→ Exercise description: According to the page excerpt on aluminium production and the purchase of AFM Aluminiumfolie Merseburg, what annual interest rate does the unsecured promissory note bear?

→ Page excerpt:
#####

Total combined production from the two mills during the year ended December 31, 2006 was 28,892 metric tonnes of finished products. The maximum total combined annual production from the two mills is 40,000 metric tonnes. The principal market for all of our aluminium products is primarily Europe.

 

We, through Cathay Ltd., acquired all of the outstanding shares of AFM Aluminiumfolie Merseburg, pursuant to a share purchase agreement dated June 30, 2005, from an unrelated third party for a purchase price of $8.5 million. We paid $4.8 million in cash at closing on June 30, 2005 and the balance of the purchase price is evidenced by an unsecured promissory note in the principal amount of $3.7 million (€3,020,000), maturing on June 30, 2008. The note bears interest at the rate of 4.2% per annum, payable annually, and calculated on the basis of the actual number of days elapsed and on the basis of a 365-day year. The note was issued by Cathay Ltd. and is guaranteed by us.

#####

→ Dataset entries:

Relaxed surfaces of ReHf4Zn3 (Pmmm)

Miller indices refer to the conventional cell with roughly a = 4.6 Å, b = 9.2 Å, c = 3.3 Å. A slab's termination, or an adsorbate's site, needn't be the most stable one. Unless it was free, the lattice is the bulk crystal's, which may come from another functional.

A (010) slab (4 Hf, 1 Re and 3 Zn atoms), relaxed in RPBE with the first 4 atoms held:
8
Lattice="3.3587 0 0 0 4.7128 0 0 0 22.0241" pbc="T T F"
Zn 0 0 6.125
Hf 1.679 2.356 6.341
Zn 0 2.356 8.59
Hf 1.679 0 8.683
Hf 1.679 2.356 10.949
Re 0 0 10.954
Hf 1.679 0 13.111
Zn 0 2.356 13.375

A (010) slab (4 Hf, 1 Re and 3 Zn atoms), relaxed in RPBE with the first 4 atoms held:
8
Lattice="3.3587 0 0 0 4.7128 0 0 0 22.0241" pbc="T T F"
Zn 0 2.356 6.165
Hf 1.679 0 6.432
Re 0 0 8.592
Hf 1.679 2.356 8.592
Hf 1.679 0 10.893
Zn 0 2.356 10.898
Hf 1.679 2.356 13.173
Zn 0 0 13.439

A (010) slab with Cl added as an adsorbate (1 Cl, 8 Hf, 2 Re and 6 Zn atoms), relaxed in RPBE with the first 8 atoms held:
17
Lattice="3.3587 4.7128 0 -3.3587 4.7128 0 0 0 22.0241" pbc="T T F"
Zn 0 0 6.125
Zn 0 4.713 6.125
Hf -1.679 2.356 6.341
Hf 1.679 2.356 6.341
Zn 0 2.356 8.59
Zn 0 7.069 8.59
Hf -1.679 4.713 8.683
Hf 1.679 4.713 8.683
Re 0 0.001 10.947
Hf -1.679 2.357 10.929
Hf 1.68 2.357 10.928
Re 0 4.714 10.991
Zn 0.001 2.267 13.178
Hf -1.686 4.714 13.181
Hf 1.686 4.715 13.181
Zn 0 7.163 13.178
Cl 0 4.715 15.208

A (010) slab with Cl added as an adsorbate (1 Cl, 8 Hf, 2 Re and 6 Zn atoms), relaxed in RPBE with the first 8 atoms held:
17
Lattice="3.3587 4.7128 0 -3.3587 4.7128 0 0 0 22.0241" pbc="T T F"
Zn 0 2.356 6.165
Zn 0 7.069 6.165
Hf -1.679 4.713 6.432
Hf 1.679 4.713 6.432
Re 0 0 8.592
Hf -1.679 2.356 8.592
Hf 1.679 2.356 8.592
Re 0 4.713 8.592
Zn 0.001 2.361 10.936
Hf -1.68 4.716 10.872
Hf 1.68 4.718 10.877
Zn -0.001 7.072 10.915
Zn -0.023 4.826 13.222
Hf 1.64 7.05 13.229
Hf -1.64 7.08 13.234
Zn 0.025 9.301 13.225
Cl -0.002 2.347 15.193

A (010) slab with Cl added as an adsorbate (1 Cl, 8 Hf, 2 Re and 6 Zn atoms), relaxed in RPBE with the first 8 atoms held:
17
Lattice="3.3587 4.7128 0 -3.3587 4.7128 0 0 0 22.0241" pbc="T T F"
Zn 0 2.356 6.165
Zn 0 7.069 6.165
Hf -1.679 4.713 6.432
Hf 1.679 4.713 6.432
Re 0 0 8.592
Hf -1.679 2.356 8.592
Hf 1.679 2.356 8.592
Re 0 4.713 8.592
Hf -1.679 4.659 10.849
Hf 1.679 4.765 10.848
Zn 0.133 2.356 10.984
Zn -0.133 7.068 10.984
Hf -1.679 2.36 13.094
Zn 0.005 4.713 13.243
Zn 3.354 4.713 13.243
Hf -1.679 7.066 13.601
Cl 1.679 2.357 15.943

A (010) slab with OH added as an adsorbate (1 H, 8 Hf, 1 O, 2 Re and 6 Zn atoms), relaxed in RPBE with the first 8 atoms held:
18
Lattice="3.3587 4.7128 0 -3.3587 4.7128 0 0 0 22.0241" pbc="T T F"
Zn 0 2.356 6.165
Zn 0 7.069 6.165
Hf -1.679 4.713 6.432
Hf 1.679 4.713 6.432
Re 0 0 8.592
Hf -1.679 2.356 8.592
Hf 1.679 2.356 8.592
Re 0 4.713 8.592
Zn -0.001 2.366 10.924
Hf -1.684 4.714 10.874
Hf 1.682 4.712 10.876
Zn 0 7.073 10.95
Zn -0.007 4.906 13.177
Zn 0.007 9.227 13.244
Hf -1.634 2.338 13.267
Hf 1.634 2.347 13.267
O 0 2.511 14.7
H -0.003 3.201 15.388

A (010) slab with OH added as an adsorbate (1 H, 8 Hf, 1 O, 2 Re and 6 Zn atoms), relaxed in RPBE with the first 8 atoms held:
18
Lattice="3.3587 4.7128 0 -3.3587 4.7128 0 0 0 22.0241" pbc="T T F"
Zn 0 0 6.125
Zn 0 4.713 6.125
Hf -1.679 2.356 6.341
Hf 1.679 2.356 6.341
Zn 0 2.356 8.59
Zn 0 7.069 8.59
Hf -1.679 4.713 8.683
Hf 1.679 4.713 8.683
Re 0 4.711 10.939
Hf -1.677 7.068 10.928
Hf 1.677 7.068 10.928
Re 0 0.003 10.966
Zn -0.001 2.544 13.16
Hf -1.738 4.729 13.215
Hf 1.739 4.728 13.215
Zn 0.001 6.913 13.193
O 0 0.084 14.694
H 0 0.731 15.419

A (010) slab with OH added as an adsorbate (1 H, 8 Hf, 1 O, 2 Re and 6 Zn atoms), relaxed in RPBE with the first 8 atoms held:
18
Lattice="3.3587 4.7128 0 -3.3587 4.7128 0 0 0 22.0241" pbc="T T F"
Zn 0 2.356 6.165
Zn 0 7.069 6.165
Hf -1.679 4.713 6.432
Hf 1.679 4.713 6.432
Re 0 0 8.592
Hf -1.679 2.356 8.592
Hf 1.679 2.356 8.592
Re 0 4.713 8.592
Hf -1.679 4.654 10.842
Hf 1.679 4.768 10.846
Zn 0.146 2.356 10.996
Zn -0.146 7.069 10.996
Hf -1.679 2.365 13.091
Zn 0.001 0.011 13.243
Zn -0.001 4.723 13.243
Hf 1.679 2.369 13.688
O 1.679 2.421 15.613
H 1.679 2.882 16.458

#####

→ Task result: 4.2% per annum